The dollar weakened Wednesday, driven by reports of potential new U.S. export restrictions on China and the ongoing government shutdown, reinforcing expectations for a near-certain Fed rate cut. Conversely, the euro strengthened on dollar softness and hawkish ECB comments indicating an adequate rate level, highlighting central bank policy divergence. Precious metals, despite a daily decline due to technical selling and ECB remarks after recent record highs, continue to draw significant safe-haven support from geopolitical risks, trade tensions, and the prospect of further Fed easing, with ETF holdings reaching multi-year highs.

Analysis

The dollar index (DXY00) fell -0.04% after relinquishing early gains, primarily driven by a Reuters report on potential US export restrictions to China and the ongoing US government shutdown.
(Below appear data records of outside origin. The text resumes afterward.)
Relaxed structures from a DFT study of SiIN(C(CH3)(NCH3))(CH3) adsorbed on Si-terminated MnP-type RhSi(011) (axes b < a < c)

They can include metastable forms and reference structures, such as a clean host or a free molecule. Learned potentials proposed many of the starting structures, and made any amorphous part.

A slab (C4H9IN2Rh48Si49), relaxed in rev-vdW-DF2 with the first 48 atoms held:
113
Lattice="13.2151 0 0 -5.5688 11.9845 0 0 0 25" pbc="T T F"
Si 12.645 1.027 6
Si 5.431 1.414 6
Si 7.949 4.023 6
Si 0.735 4.41 6
Si 3.253 7.019 6
Si 9.255 7.406 6
Si -1.443 10.016 6
Si 4.559 10.403 6
Rh 10.353 0.718 6.726
Rh 1.421 2.201 6.726
Rh 5.657 3.714 6.726
Rh 9.94 5.197 6.726
Rh 0.961 6.71 6.726
Rh 5.244 8.194 6.726
Rh -3.735 9.707 6.726
Rh 0.548 11.19 6.726
Rh 3.475 0.243 6.992
Rh 7.711 1.756 6.992
Rh -1.221 3.239 6.992
Rh 3.015 4.752 6.992
Rh 7.298 6.235 6.992
Rh -1.681 7.748 6.992
Rh 2.602 9.231 6.992
Rh 6.838 10.744 6.992
Si 3.701 2.543 7.718
Si 9.702 2.93 7.718
Si -0.995 5.539 7.718
Si 5.006 5.926 7.718
Si 7.524 8.535 7.718
Si 0.31 8.922 7.718
Si 2.828 11.531 7.718
Si -4.386 11.918 7.718
Si 0.161 2.173 8.795
Si 6.162 2.559 8.795
Si 8.68 5.169 8.795
Si 1.466 5.556 8.795
Si 3.984 8.165 8.795
Si -3.23 8.552 8.795
Si -0.712 11.161 8.795
Si 5.289 11.548 8.795
Rh 6.848 0.35 9.521
Rh 11.084 1.863 9.521
Rh 2.152 3.346 9.521
Rh 6.388 4.859 9.521
Rh -2.544 6.343 9.521
Rh 1.692 7.856 9.521
Rh 5.975 9.339 9.521
Rh -3.004 10.852 9.521
Rh 4.227 1.399 9.739
Rh -0.464 4.395 9.721
Rh 3.743 5.91 9.73
Rh -0.951 8.911 9.732
Rh 3.348 10.387 9.739
Rh 7.564 11.906 9.735
Rh 8.465 2.947 9.786
Rh 8.035 7.382 9.765
Si 10.486 4.096 10.442
Si 9.115 0.705 10.511
Si 1.93 1.08 10.478
Si 4.409 3.704 10.479
Si -0.275 6.709 10.479
Si 5.727 7.087 10.46
Si 8.249 9.705 10.473
Si 1.059 10.068 10.486
Si 6.957 3.737 11.617
Si 9.494 6.438 11.638
Si 5.628 0.446 11.667
Si 11.684 0.789 11.668
Si 0.893 3.44 11.66
Si 2.31 6.777 11.672
Si 4.736 9.448 11.66
Si -2.375 9.768 11.665
Rh -1.429 3.162 12.227
Rh 3.314 0.161 12.266
Rh 7.702 1.556 12.322
Rh 2.989 4.56 12.268
Rh -1.689 7.556 12.268
Rh 2.448 9.135 12.273
Rh 6.834 10.565 12.271
Rh 7.189 6.098 12.361
Rh 0.699 1.153 12.493
Rh 4.996 2.624 12.492
Rh 9.175 4.116 12.532
Rh 0.293 5.606 12.461
Rh 4.566 7.125 12.506
Rh 8.832 8.608 12.476
Rh -0.153 10.136 12.502
Rh 4.145 11.618 12.528
Si 2.686 2.331 13.045
Si 6.524 8.347 13.018
Si -4.147 10.921 13.03
Si 9.943 1.934 13.11
Si 5.191 4.914 13.088
Si 0.527 7.91 13.051
Si 1.832 11.309 13.067
Si -1.99 5.304 13.233
Si 8.215 5.271 14.265
H -0.385 4.066 15.063
N -1.977 5.417 15.101
N 9.13 6.361 15.411
C -0.741 4.887 15.703
H 0.055 5.648 15.749
H 7.323 7.398 15.657
C -2.823 6.131 15.838
I 6.571 4.203 15.962
H 8.767 8.36 16.025
C 8.317 7.361 16.121
H -0.937 4.482 16.705
C -2.389 6.746 17.135
H -2.535 7.836 17.082
H 8.181 7.104 17.182
H -1.334 6.559 17.345
H 10.219 6.377 17.976

A slab (C4H9IN2Rh48Si49), relaxed in rev-vdW-DF2 with the first 48 atoms held:
113
Lattice="13.2151 0 0 -5.5688 11.9845 0 0 0 25" pbc="T T F"
Si 12.645 1.027 6
Si 5.431 1.414 6
Si 7.949 4.023 6
Si 0.735 4.41 6
Si 3.253 7.019 6
Si 9.255 7.406 6
Si -1.443 10.016 6
Si 4.559 10.403 6
Rh 10.353 0.718 6.726
Rh 1.421 2.201 6.726
Rh 5.657 3.714 6.726
Rh 9.94 5.197 6.726
Rh 0.961 6.71 6.726
Rh 5.244 8.194 6.726
Rh -3.735 9.707 6.726
Rh 0.548 11.19 6.726
Rh 3.475 0.243 6.992
Rh 7.711 1.756 6.992
Rh -1.221 3.239 6.992
Rh 3.015 4.752 6.992
Rh 7.298 6.235 6.992
Rh -1.681 7.748 6.992
Rh 2.602 9.231 6.992
Rh 6.838 10.744 6.992
Si 3.701 2.543 7.718
Si 9.702 2.93 7.718
Si -0.995 5.539 7.718
Si 5.006 5.926 7.718
Si 7.524 8.535 7.718
Si 0.31 8.922 7.718
Si 2.828 11.531 7.718
Si -4.386 11.918 7.718
Si 0.161 2.173 8.795
Si 6.162 2.559 8.795
Si 8.68 5.169 8.795
Si 1.466 5.556 8.795
Si 3.984 8.165 8.795
Si -3.23 8.552 8.795
Si -0.712 11.161 8.795
Si 5.289 11.548 8.795
Rh 6.848 0.35 9.521
Rh 11.084 1.863 9.521
Rh 2.152 3.346 9.521
Rh 6.388 4.859 9.521
Rh -2.544 6.343 9.521
Rh 1.692 7.856 9.521
Rh 5.975 9.339 9.521
Rh -3.004 10.852 9.521
Rh -0.473 4.386 9.735
Rh 3.745 5.926 9.721
Rh 8.046 7.387 9.732
Rh -0.949 8.917 9.739
Rh 3.346 10.379 9.73
Rh 7.572 11.908 9.739
Rh 4.238 1.428 9.786
Rh 8.441 2.907 9.765
Si 4.428 3.745 10.442
Si 9.146 0.69 10.46
Si 1.93 1.073 10.511
Si 10.458 4.08 10.473
Si -0.27 6.7 10.478
Si 5.764 7.072 10.479
Si 8.247 9.697 10.486
Si 1.065 10.054 10.479
Si 5.59 0.394 11.617
Si 6.97 3.832 11.637
Si 11.705 0.786 11.66
Si 0.925 3.438 11.668
Si 9.423 6.456 11.665
Si 2.307 6.753 11.66
Si 4.736 9.446 11.672
Si -2.403 9.786 11.667
Rh 3.034 4.531 12.227
Rh 3.298 0.15 12.322
Rh -1.382 3.16 12.271
Rh 7.128 6.147 12.268
Rh -1.687 7.567 12.266
Rh 2.439 9.127 12.268
Rh 6.816 10.564 12.273
Rh 7.633 1.6 12.361
Rh 0.707 1.164 12.528
Rh 4.999 2.565 12.533
Rh 9.217 4.147 12.475
Rh 0.315 5.614 12.493
Rh 4.524 7.123 12.46
Rh 8.821 8.627 12.502
Rh -0.163 10.131 12.492
Rh 4.101 11.638 12.507
Si 9.953 1.943 13.018
Si -2 5.335 13.03
Si 0.546 7.913 13.045
Si 2.696 2.342 13.11
Si 6.515 8.306 13.051
Si -4.168 10.922 13.067
Si 1.833 11.273 13.089
Si 5.213 4.925 13.233
Si 6.451 2.182 14.265
N 5.31 4.986 15.101
H 3.416 5.865 15.059
N 7.054 3.471 15.411
H 8.759 2.274 15.654
C 4.309 5.885 15.701
H 4.666 6.926 15.749
C 6.313 4.518 15.838
I 6.174 0.243 15.965
H 9.017 3.988 16.03
C 8.303 3.155 16.121
H 4.02 5.536 16.702
C 6.686 5.169 17.137
H 7.733 5.507 17.081
H 8.126 2.919 17.181
H 6.064 6.039 17.355
H 6.619 4.458 17.975

A slab (C4H9IN2Rh48Si49), relaxed in rev-vdW-DF2 with the first 48 atoms held:
113
Lattice="13.2151 0 0 -5.5688 11.9845 0 0 0 25" pbc="T T F"
Si 12.645 1.027 6
Si 5.431 1.414 6
Si 7.949 4.023 6
Si 0.735 4.41 6
Si 3.253 7.019 6
Si 9.255 7.406 6
Si -1.443 10.016 6
Si 4.559 10.403 6
Rh 10.353 0.718 6.726
Rh 1.421 2.201 6.726
Rh 5.657 3.714 6.726
Rh 9.94 5.197 6.726
Rh 0.961 6.71 6.726
Rh 5.244 8.194 6.726
Rh -3.735 9.707 6.726
Rh 0.548 11.19 6.726
Rh 3.475 0.243 6.992
Rh 7.711 1.756 6.992
Rh -1.221 3.239 6.992
Rh 3.015 4.752 6.992
Rh 7.298 6.235 6.992
Rh -1.681 7.748 6.992
Rh 2.602 9.231 6.992
Rh 6.838 10.744 6.992
Si 3.701 2.543 7.718
Si 9.702 2.93 7.718
Si -0.995 5.539 7.718
Si 5.006 5.926 7.718
Si 7.524 8.535 7.718
Si 0.31 8.922 7.718
Si 2.828 11.531 7.718
Si -4.386 11.918 7.718
Si 0.161 2.173 8.795
Si 6.162 2.559 8.795
Si 8.68 5.169 8.795
Si 1.466 5.556 8.795
Si 3.984 8.165 8.795
Si -3.23 8.552 8.795
Si -0.712 11.161 8.795
Si 5.289 11.548 8.795
Rh 6.848 0.35 9.521
Rh 11.084 1.863 9.521
Rh 2.152 3.346 9.521
Rh 6.388 4.859 9.521
Rh -2.544 6.343 9.521
Rh 1.692 7.856 9.521
Rh 5.975 9.339 9.521
Rh -3.004 10.852 9.521
Rh 4.223 1.391 9.739
Rh 8.443 2.931 9.726
Rh -0.475 4.391 9.738
Rh 3.747 5.92 9.737
Rh 8.043 7.382 9.719
Rh -0.946 8.913 9.738
Rh 3.365 10.412 9.788
Rh 7.569 11.892 9.777
Si 9.119 0.744 10.43
Si 8.265 9.679 10.448
Si 1.941 1.081 10.489
Si 4.429 3.705 10.484
Si 10.454 4.083 10.489
Si -0.268 6.702 10.483
Si 5.761 7.071 10.477
Si 1.062 10.057 10.51
Si 11.713 0.811 11.617
Si 4.739 9.373 11.641
Si 5.614 0.45 11.665
Si 0.922 3.461 11.668
Si 7.013 3.776 11.666
Si 9.437 6.453 11.656
Si 2.305 6.794 11.668
Si -2.378 9.79 11.661
Rh 7.729 1.551 12.236
Rh 7.137 6.144 12.229
Rh 3.32 0.163 12.294
Rh -1.379 3.156 12.287
Rh 3.019 4.573 12.274
Rh -1.694 7.58 12.267
Rh 2.443 9.141 12.337
Rh 6.755 10.543 12.388
Rh 0.71 1.145 12.498
Rh 5.027 2.628 12.498
Rh 9.239 4.157 12.507
Rh 0.309 5.633 12.501
Rh 4.542 7.141 12.481
Rh 8.804 8.631 12.461
Rh -0.158 10.15 12.529
Rh 4.141 11.569 12.555
Si 9.93 1.949 13.02
Si 2.715 2.342 13.039
Si -1.986 5.342 13.047
Si -4.13 10.911 13.049
Si 5.258 4.935 13.054
Si 0.541 7.928 13.063
Si 1.826 11.325 13.075
Si 6.562 8.256 13.268
Si 5.539 10.962 14.294
H 8.373 7.121 15.005
N 6.545 8.128 15.133
N 4.914 9.732 15.497
C 7.519 7.177 15.694
H 7.101 6.162 15.78
H 3.34 11.079 15.79
C 5.602 8.652 15.912
I 12.084 0.639 15.957
H 2.942 9.403 16.209
C 3.734 10.167 16.256
H 7.882 7.525 16.671
C 5.263 8.045 17.24
H 4.183 7.844 17.285
H 3.981 10.396 17.303
H 5.792 7.104 17.409
H 5.498 8.742 18.059

A slab (C4H9IN2Rh48Si49), relaxed in rev-vdW-DF2 with the first 48 atoms held:
113
Lattice="13.2151 0 0 -5.5688 11.9845 0 0 0 25" pbc="T T F"
Si 12.645 1.027 6
Si 5.431 1.414 6
Si 7.949 4.023 6
Si 0.735 4.41 6
Si 3.253 7.019 6
Si 9.255 7.406 6
Si -1.443 10.016 6
Si 4.559 10.403 6
Rh 10.353 0.718 6.726
Rh 1.421 2.201 6.726
Rh 5.657 3.714 6.726
Rh 9.94 5.197 6.726
Rh 0.961 6.71 6.726
Rh 5.244 8.194 6.726
Rh -3.735 9.707 6.726
Rh 0.548 11.19 6.726
Rh 3.475 0.243 6.992
Rh 7.711 1.756 6.992
Rh -1.221 3.239 6.992
Rh 3.015 4.752 6.992
Rh 7.298 6.235 6.992
Rh -1.681 7.748 6.992
Rh 2.602 9.231 6.992
Rh 6.838 10.744 6.992
Si 3.701 2.543 7.718
Si 9.702 2.93 7.718
Si -0.995 5.539 7.718
Si 5.006 5.926 7.718
Si 7.524 8.535 7.718
Si 0.31 8.922 7.718
Si 2.828 11.531 7.718
Si -4.386 11.918 7.718
Si 0.161 2.173 8.795
Si 6.162 2.559 8.795
Si 8.68 5.169 8.795
Si 1.466 5.556 8.795
Si 3.984 8.165 8.795
Si -3.23 8.552 8.795
Si -0.712 11.161 8.795
Si 5.289 11.548 8.795
Rh 6.848 0.35 9.521
Rh 11.084 1.863 9.521
Rh 2.152 3.346 9.521
Rh 6.388 4.859 9.521
Rh -2.544 6.343 9.521
Rh 1.692 7.856 9.521
Rh 5.975 9.339 9.521
Rh -3.004 10.852 9.521
Rh 8.443 2.915 9.738
Rh -0.471 4.388 9.73
Rh 3.75 5.91 9.734
Rh 8.044 7.39 9.738
Rh -0.951 8.913 9.736
Rh 3.347 10.376 9.716
Rh 7.57 11.916 9.739
Rh 4.222 1.405 9.753
Si 9.158 0.697 10.437
Si 1.924 1.085 10.5
Si 4.436 3.693 10.51
Si 10.468 4.071 10.467
Si -0.269 6.697 10.485
Si 5.751 7.078 10.486
Si 8.244 9.705 10.484
Si 1.061 10.065 10.468
Si 5.589 0.428 11.628
Si 6.99 3.824 11.6
Si 11.658 0.83 11.72
Si 0.916 3.447 11.674
Si 9.442 6.473 11.671
Si 2.312 6.759 11.663
Si 4.736 9.449 11.656
Si -2.4 9.784 11.662
Rh 7.657 1.578 12.234
Rh 2.429 9.133 12.235
Rh 3.312 0.176 12.289
Rh -1.4 3.168 12.271
Rh 3.041 4.549 12.273
Rh 7.139 6.168 12.284
Rh -1.683 7.569 12.275
Rh 6.814 10.591 12.271
Rh 9.203 4.154 12.434
Rh 4.099 11.622 12.45
Rh 0.706 1.173 12.524
Rh 0.319 5.623 12.499
Rh 4.535 7.161 12.507
Rh 8.824 8.647 12.507
Rh -0.168 10.147 12.467
Rh 5.073 2.634 12.729
Si -2.003 5.322 13.048
Si 6.525 8.353 13.045
Si 2.715 2.336 13.101
Si 5.242 4.978 13.057
Si 0.552 7.929 13.051
Si -4.164 10.946 13.054
Si 1.844 11.272 13.133
Si 9.858 1.955 13.211
Si 6.755 2.087 14.29
H 11.438 0.577 14.929
N 9.876 1.961 15.073
N 7.832 3.065 15.422
C 11.074 1.323 15.65
H 6.133 4.248 15.73
H 11.884 2.048 15.822
C 9.069 2.694 15.842
I 1.289 11.737 15.803
C 7.117 4.095 16.193
H 7.656 5.053 16.157
H 10.821 0.797 16.582
C 9.521 3.156 17.197
H 6.954 3.795 17.24
H 9.513 4.256 17.23
H 10.532 2.821 17.432
H 8.834 2.801 17.981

The shutdown is seen as bearish for the dollar, increasing the likelihood of the US economy suffering and the Fed cutting interest rates, with markets pricing a 97% chance of a -25 bp Fed rate cut at the upcoming Oct 28-29 FOMC meeting. Conversely, EUR/USD recovered +0.09%, driven by dollar weakness and hawkish comments from ECB Vice President Guindos, who stated the current ECB interest-rate level is "adequate." This highlights central bank divergence, with the Fed expected to ease while the ECB nears the end of its rate-cutting cycle, as swaps price only a 2% chance of an ECB cut. USD/JPY fell -0.01%, supported by stronger-than-expected Japanese September imports (+3.3% y/y) and a +4.2% y/y rise in exports, marking the largest increase in seven months. However, yen gains are capped by concerns that new PM Takaichi may advocate for a less hawkish monetary policy, which would be bearish for the currency. December COMEX gold and silver closed down -1.06% and -0.05% respectively, hitting 1-week lows due to technical selling after last week's parabolic rally. Despite the daily decline, precious metals continue to receive significant safe-haven support from the US government shutdown, US-China trade tensions, geopolitical risks, and expectations of further Fed easing, with ETF holdings reaching multi-year highs.